Today Mozilla has joined an amicus brief in the California Supreme Court defending statutory privacy protections for messages on services such as Snapchat or Facebook. The amicus brief asks the court to overrule a lower court opinion that would significantly reduce the legal privacy protections for users of these widely used services. Mozilla is joined on the brief by the Electronic Frontier Foundation and the Center for Democracy and Technology.
Back in 1986, Congress passed a law called the Stored Communications Act (SCA) to provide privacy protections for stored electronic communications such as email. The SCA prohibits service providers from sharing private messages with the government or other third-parties without authorization. For example, it requires that the government must get a warrant to access recent communications (or at least a subpoena in other circumstances). In the years since 1986, it is fair to say we have developed many new forms of digital communication. Fortunately, the language of the SCA is sufficiently general (it uses the term “electronic communication service”) that courts have applied it to a large array of new products.

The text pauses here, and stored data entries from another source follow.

DFT results

| Compound | Symmetry | Functional | Remark | Excess of the least direct gap over the band gap by DD-r2SCANH [eV] |
|---|---|---|---|---|
| TaTiAgSrO6 | #146 | DD-r2SCANH with spin-orbit coupling | - | 0.11 |
| Sr11Ge4N6 | #125 | DD-r2SCANH with spin-orbit coupling | - | 0.00 |
| Mg3YCa3LiSeS7 | #8 | DD-r2SCANH with spin-orbit coupling | - | 0.00 |
| Tl2Ga2Se3S | C2/c | DD-r2SCANH with spin-orbit coupling | - | 0.08 |
| beta-PbO | Pbcm | DD-r2SCANH with spin-orbit coupling | - | 0.41 |
| strontium magnesium telluride (SrMgTe2) | #140 | DD-r2SCANH with spin-orbit coupling | - | 0.00 |
| InCrNbO7 | P3 | DD-r2SCANH with spin-orbit coupling | - | 0.00 |
| Sn3Ge3N8 | R-3m | DD-r2SCANH with spin-orbit coupling | - | 0.00 |
| Mg2TaN3 | Cmcm | DD-r2SCANH with spin-orbit coupling | - | 0.08 |
| Sb2Si2O7 | #2 | DD-r2SCANH with spin-orbit coupling | - | 0.11 |
| HoLaSiO4Te | #57 | DD-r2SCANH | 4f levels left out | 0.04 |
| AlSb | F-43m | DD-r2SCANH with spin-orbit coupling | - | 0.65 |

A: The lower limit of log10 of the uptake-rate ratio Pt(111)/SiO₂ at 150 °C is -8.1, the lower limit of log10 of the uptake-rate ratio Pt(111)/SiO₂ at 250 °C is -6.8, the lower limit of log10 of the uptake-rate ratio Pt(111)/SiO₂ at 350 °C is -5.8, the upper bound on log10 of the uptake-rate ratio, Pt(111) to SiO₂, at 150 °C is -1.6, the upper bound on log10 of the uptake-rate ratio, Pt(111) to SiO₂, at 250 °C is 0.9 and the upper bound on log10 of the uptake-rate ratio, Pt(111) to SiO₂, at 350 °C is 2.7.

Q: What does r2SCAN meta-GGA give for a free-standing 0.18 nm thick (100) film of Cu (Fm-3m) (1 atomic layer, 300 K, current along [001]) (remark: not checked against measurements)?
A: The width-normalised Sharvin conductance G_Sh/W is 3.17 G₀/nm, the G_ballistic/A is 1.37 ×10¹⁵ S/m², the ballistic conductance per unit area relative to bulk is 1.24 and the σ/σ_bulk (same constant τ) is 1.32.

Q: What does CCSD(T)//PBE0-D3(BJ) give for the gas-phase reaction Al(CH3)2Cp → Al(CH3)2 + Cp (remark: not checked against measurements)?
A: The ΔH_298K of reaction is 334.1 kJ mol⁻¹.

Q: What does r2SCAN meta-GGA give for substitutional N on the O site in amorphous Ga-Zn-O (Ga:Zn = 1:5) (charge 0, with N bonded to Zn at 1.85 Å, Zn at 1.92 Å, Zn at 1.96 Å) (remark: a learned potential made the glass)?
A: The q_Bader of that N is -1.13 e.

Q: What does rev-vdW-DF2 give for SiH₄ on Si-terminated C54 TiSi₂(111) with 8.8 preadsorbed Br atoms per nm² (1.36 nm² cell) (remark: this method missed its lab check on clean surfaces; the surface itself rearranges; the layer rearranges into a lower form than its reference; the layer has a lower arrangement that the search missed; the search may have missed a lower arrangement of the layer; may include a further rebuilding of the surface; the layer is metastable)?
A: The ΔE_ads (negative for stable adsorption) is -0.23 eV.

Q: What does optB88-vdW//rev-vdW-DF2 give for the step in which adsorbed AlH(CH₃)₂ and adsorbed TaBr₅ react to give adsorbed AlH(CH₃)₂Br and adsorbed TaBr₄ on Al-terminated Al₃Ta(110) (remark: this method puts whole depositions too far uphill)?
A: The reaction energy at infinite separation of the adsorbed species is -1.04 eV.

Task: estimate the rev-vdW-DF2//r²SCAN+rVV10 result for the ligand transfer F* + AlCl(CH3)2 → Cl* + AlF(CH3)2, which hands Cl to a top Al atom (originally bonded to 2 O and 2 F) on amorphous Al2O3 with 7.2 F per nm² (1.11 nm² cell) (remark: r2SCAN+rVV10 missed its lab check on barriers; a higher saddle may lie on the way; one patch of a glass that a learned potential made; the surface is metastable, as it has a lower form).
Answer: E(TS) − E(adsorbed state) 0.73 eV, E_TS relative to the separated reactants -0.98 eV, E_a,rev (from the adsorbed products) 0.05 eV and overall barrier including desorption (largest rise from any state to a later one) 1.71 eV

Q: What does r²SCAN+rVV10 give for (cyclopentadienyl)tris(dimethylamido)hafnium adsorbed on a full inhibitor layer of hexafluoroacetylacetone (enol) (bound by Hhfac → C5HO2F6* + ½ H2; 2.5 per nm²), less one molecule per cell, on bare (0001) face of ruthenium (1.57 nm² cell) (remark: not checked against measurements)?
A: The molecular ΔE_ads (negative for binding) is -2.55 eV.

Task: estimate the rev-vdW-DF2 on r²SCAN+rVV10 geometries result for an Cd adatom on suspended graphene with a V_4 vacancy (a C atom plus its three nearest neighbours) (remark: not checked against measurements; the saddle is unconfirmed).
Answer: energy barrier for passing through the monolayer from the landing site 1.96 eV

Task: estimate the PBEsol (partly with r²SCAN force constants) + T-matrix and Boltzmann transport result for a carbon substitutional on arsenic in zinc blende GaAs (#216) (charge -1, no free-carrier scattering, 1e20 defects/cm³) (remark: the same calculation in r2SCAN missed its lab check on dopants that give free carriers; the defect's scattering is probably a little low).
Answer: mean defect-induced phonon scattering rate at 0.5 THz 0.016 ns⁻¹, mean defect-induced phonon scattering rate at 1 THz 0.34 ns⁻¹, mean defect-induced phonon scattering rate at 1.5 THz 3.4 ns⁻¹, mean defect-induced phonon scattering rate at 2 THz 22 ns⁻¹, mean defect-induced phonon scattering rate at 3 THz 77 ns⁻¹ and mean defect-induced phonon scattering rate at 4 THz 25 ns⁻¹

Q: What does r2SCAN meta-GGA give for Al substituting for Co at the coincidence interface of Si-terminated CoSi2(111) with Ti(0001) (one solute atom per 0.86 nm², matched at 7:12 surface cells, rotated by 10.9°, Ti strained by -2.2% and -2.2%) (remark: not checked against measurements; an idealized interface, with no sites tried inside the Ti; the partner has distorted; the fracture surfaces are metastable; the host has moments that may be an artifact; the interface was relaxed in a higher electronic state; the conductor would break within itself first)?
A: The E_seg^FS, substitutional solute from bulk CoSi₂ to the CoSi₂ fracture surface (negative = bound) is -1.79 eV.

Task: estimate the r²SCAN ΔSCF on r²SCAN+rVV10 geometries result for an N atom (bonded to 2 H and C, and to Ru of the surface) of intact adsorbed MeNH2 on clean RuAl(110) slab (coverage 1.00 per nm²) (remark: its lab check passed, but had no case like this).
Answer: N 1s binding energy (referenced to the Fermi level, calibrated to one measured line) 400.08 eV

Q: What does DD-r²SCAN give for a defect pair of hydrogen at an interstitial site and hydrogen at an interstitial site in zinc blende Si₀.₅Ge₀.₅ (an ordered alloy, in its lowest form at each charge) (remark: not checked against measurements)?
A: The V_rel (q = 0) is 5.4 Å3, the minimum dE_f/dε over defect orientations for biaxial tensile strain in the (001) plane, charge state 0 is -42 meV/%, the biaxial strain coefficient of the defect formation energy ((001) plane, tensile positive), highest value over all orientations, charge state 0 is -36 meV/%, the lowest slope of formation energy vs. tensile strain among defect orientations, uniaxial stress along [110], charge 0 is -20 meV/% and the dE_f/dε for uniaxial stress ∥ [110] (ε > 0 in tension, q = 0, max. over orientations) is -17 meV/%.

Task: estimate the PBE0-D3(BJ)//ωB97X-D3(BJ) result for dissociative electron ionisation of an isolated AlOBr molecule giving neutral AlBr, O⁺ and 2 outgoing electrons (remark: not checked against measurements).
Answer: 0 K thermochemical limit for the reaction 18.01 eV

Task: estimate the transition-state theory on ωB97M-V//r²SCAN+rVV10 result for the reaction O-[C3H9Si]* + HfI4 → O-HfI3* + [C3H9Si]I at a full inhibitor layer of (dimethylamino)trimethylsilane (bound by SiMe3(NMe2) + H* → SiC3H9* + C2H7N; 2.5 per nm²), less one molecule per cell, on amorphous HfO2 with 6.7 OH per nm² (1.19 nm² cell, gas at 10 Pa) (remark: not checked against measurements; one patch of a glass that a learned potential made; with estimated vibrations).
Answer: lg(r_net / s⁻¹) per site, competing pathways excluded, T = 150 °C -6.0, lg(r_net / s⁻¹) per site, competing pathways excluded, T = 250 °C -2.4 and lg(r_net / s⁻¹) per site, competing pathways excluded, T = 350 °C -0.8

Q: What does CCSD(T)//ωB97X-D3(BJ) give for the gas-phase dissociative ionization e⁻ + dmp → CH2NMe2 + C2H4⁺ + 2 e⁻ (parent molecule: 3-dimethylaminopropyl radical) (remark: not checked against measurements)?
A: The 0 K thermochemical limit for the reaction is 11.07 eV.

Task: estimate the rev-vdW-DF2 result for the band of the C-C stretch of CH bonded to two C and Hf (2 modes per cell) at the reacting site after the step Si-H* + HfCp(NMe2)3 → Si-Hf(C5H5)(NMe2)2* + HNMe2 on H/Si(100)-(2×1) at 1 ML coverage (one H on each dimerized Si) (1.2 nm² cell) (remark: not checked against measurements; the product may have lower forms).
Answer: infrared intensity I_⊥ (per cell, field perpendicular to the surface plane) 0.3 km/mol

Q: What does r2SCAN meta-GGA give for an O atom (bonded to 1 In and 2 Ga at 1.80 to 2.60 Å) in amorphous phase of In-Ga-Zn-O with 2:1:1 cation stoichiometry (defect-free, quenched sample 2) (remark: such values missed their lab check; a learned potential made the glass)?
A: The nuclear quadrupole coupling constant C_Q of ¹⁷O is -5.42 MHz and the η (EFG) is 0.79.

Task: estimate the BEEF-vdW on rescaled rev-vdW-DF2 geometries result for ruthenium incorporated at one Si lattice site 1.5 Å beneath the CoSi₂(111) surface (Si-terminated) (remark: the same calculation in rev-vdW-DF2 missed its lab check on pure metals; the thin clean slab is slightly more stable with its upper planes slid).
Answer: Ru_Si defect formation energy with chemical potentials from solid Ru and solid Si 0.69 eV and seg. energy (ref. like site at depth 6.1 Å, negative favors this site) 0.32 eV

Q: What does r²SCAN+rVV10 give for the reaction WCl4* → WCl3* + Cl* (further dissociation; following WCl5 → WCl4* + Cl*; the grafted W is bonded to four Mo of the surface) on Mo(110) surface, no adsorbates or surface termination groups (1.12 nm² cell) (remark: not checked against measurements)?
A: The ΔE_rxn, product at the best site found is -0.04 eV.

Task: estimate the HSE06 (partly with r²SCAN force constants) + T-matrix and Boltzmann transport result for interstitial Mg in wurtzite AlN (P63mc) (charge +2, no free-carrier scattering, 1e20 defects/cm³, 300 K, relaxation-time approximation) (remark: the same calculation in r2SCAN missed its lab check on dopants that give free carriers; the defect's scattering is probably a little low).
Answer: frequency below which phonons contribute 50% of κ_L 3.3 THz and cutoff phonon mean free path for 50% accumulation of κ_lat 640 nm

Q: What does ωB97X-D3(BJ) give for the transition state of the gas-phase reaction Si(CH3)3(NHSi(CH3)3) + cyclo[OSiH2OSiH2OSiH2OSiH2] → Si(CH3)3(NHSiH2OSiH2OSiH2OSiH2OSi(CH3)3) (singlet path; second reactant: a molecular model of a siloxane ring of four Si; surface modeled: silica)?
A: The d(Si–N) of the breaking bond is 2.04 Å, the MBO(Si–N) for the breaking bond is 0.60, the d(Si–O) of the breaking bond is 2.11 Å, the MBO(Si–O) for the breaking bond is 0.40, the d(Si–O) of the forming bond is 1.86 Å and the Si–O Mayer bond order (forming bond) is 0.61.

Q: What does PBEsol on r²SCAN geometries give for Ti-site Li in amorphous TiN (mean over sites) (remark: not checked against measurements; a learned potential made the glass; some hops end in hardly any well; sites were chosen for an easy hop of the host's atom)?
A: The ΔE‡ for the hop into a neighboring Ti vacancy is 0.16 eV and the activation energy of the vacancy hop relative to that of Ti itself (difference in barriers minus vacancy binding) is -0.91 eV.

Task: estimate the rev-vdW-DF2 on r²SCAN+rVV10 geometries result for the reaction Si-Si + HF → Si-F + H-Si of one molecule with one Si-Si bond in silicon-rich a-SiN:H ([H] = 13 at.%, cell composition Si₅₂N₅₆H₁₆) (at one 2.44 Å bond picked for a low product, with the attacked Si bonded to 3 N and 1 Si, and the leaving Si to 3 N and 1 Si at angles of 90°, 114° and 119° to the bond) (remark: the same calculation in r2SCAN+rVV10 missed its lab check on reaction energies; the glass is a bond-switching model).
Answer: energy change on reaction, starting from the free gas and the gas-free glass (negative when favoured) -1.37 eV

Task: estimate the HSE06 hybrid DFT result for orthorhombic SrSn (#63) (r2SCAN structure, axes c < a < b).
Answer: specific Sharvin conductance, (111) plane 0.201 ×10¹⁵ S/m²

Q: What does HSE06 ΔSCF on r²SCAN geometries give for a Ga atom (with a share of the trapped electrons; neighbours O at 1.84, 1.92 and 2.02 Å; nearest metal In at 2.64 Å; 3.41 Å from the defect) at interstitial H (charge -1; as a hydroxyl; nearest metals Ga at 2.7 Å, In at 2.7 Å, In at 2.8 Å, In at 2.9 Å and In at 3.1 Å) in amorphous In-Ga-Zn oxide (In:Ga:Zn = 2:2:1) (remark: not checked against measurements; a learned potential made the glass; metals trap two of the electrons, and in HSE06 such forms are almost never as stable as charge +1; without the cell's charged background, about 0.2 eV higher per unit of positive charge)?
A: The Ga 2p chemical shift in binding energy, referenced to the average of all Ga sites in the defect-free film is -0.63 eV.

Task: estimate the HSE06 (relaxed in HSE06) result for O at an interstitial site in a-In₂O₃ (at a site where it rests at charge 0 as a peroxide ion, with O bonded to In at 2.23 Å, In at 2.31 Å, In at 2.49 Å, and O bonded to In at 2.16 Å, In at 2.43 Å) (remark: a learned potential made the glass; not checked against measurements, and a related check on crystals missed; one site in one model).
Answer: acceptor level (0/-) below E_c 0.15 eV, double acceptor level (-/2-) below E_c 0.82 eV, transition level (0/2-) above E_v 1.56 eV, acceptor level (0/-) above E_v 1.89 eV and double acceptor level (-/2-) above E_v 1.23 eV

Task: estimate the HSE06 on r²SCAN geometries result for a Ga atom (with a share of the trapped electrons; neighbours O at 1.89, 1.91 and 1.94 Å; nearest metal Zn at 2.93 Å; 2.48 Å from the defect) at interstitial H (charge -1; as a hydroxyl; nearest metals Ga at 2.5 Å, In at 2.5 Å, In at 2.6 Å, In at 2.7 Å and Zn at 2.8 Å) in amorphous phase of In-Ga-Zn-O with 1:1:4 cation stoichiometry (remark: such values missed their lab check; a learned potential made the glass; it may ionize in a larger cell; metals trap two of the electrons, and in HSE06 such forms are almost never as stable as charge +1; includes a lasting rearrangement of the glass).
Answer: ⁷¹Ga C_Q -11.8 MHz and η (EFG) 0.51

Unfortunately, a California court recently narrowed the scope of the SCA. In the case of Snap v. The Superior Court of San Diego County, the California Court of Appeal ruled that the SCA does not protect users of Snapchat and Facebook. The court concluded that the SCA does not apply because, in addition to facilitating transmission of messages and storing backups, these companies also maintain that content for their own business purposes such as targeted advertising. If upheld, this ruling would remove the SCA’s protection not just for users of Snap and Facebook, but for many other modern forms of communication.
While we may criticize some of Snap or Meta’s data practices, it would only compound the privacy harm to their users to hold that their privacy policies take them outside the scope of the SCA, with potential ramifications for the users of other services in the future. Our brief argues that this is both wrong on the law and bad policy. We hope the California Supreme Court will fix the lower court’s error and restore key statutory privacy protections to modern messaging services.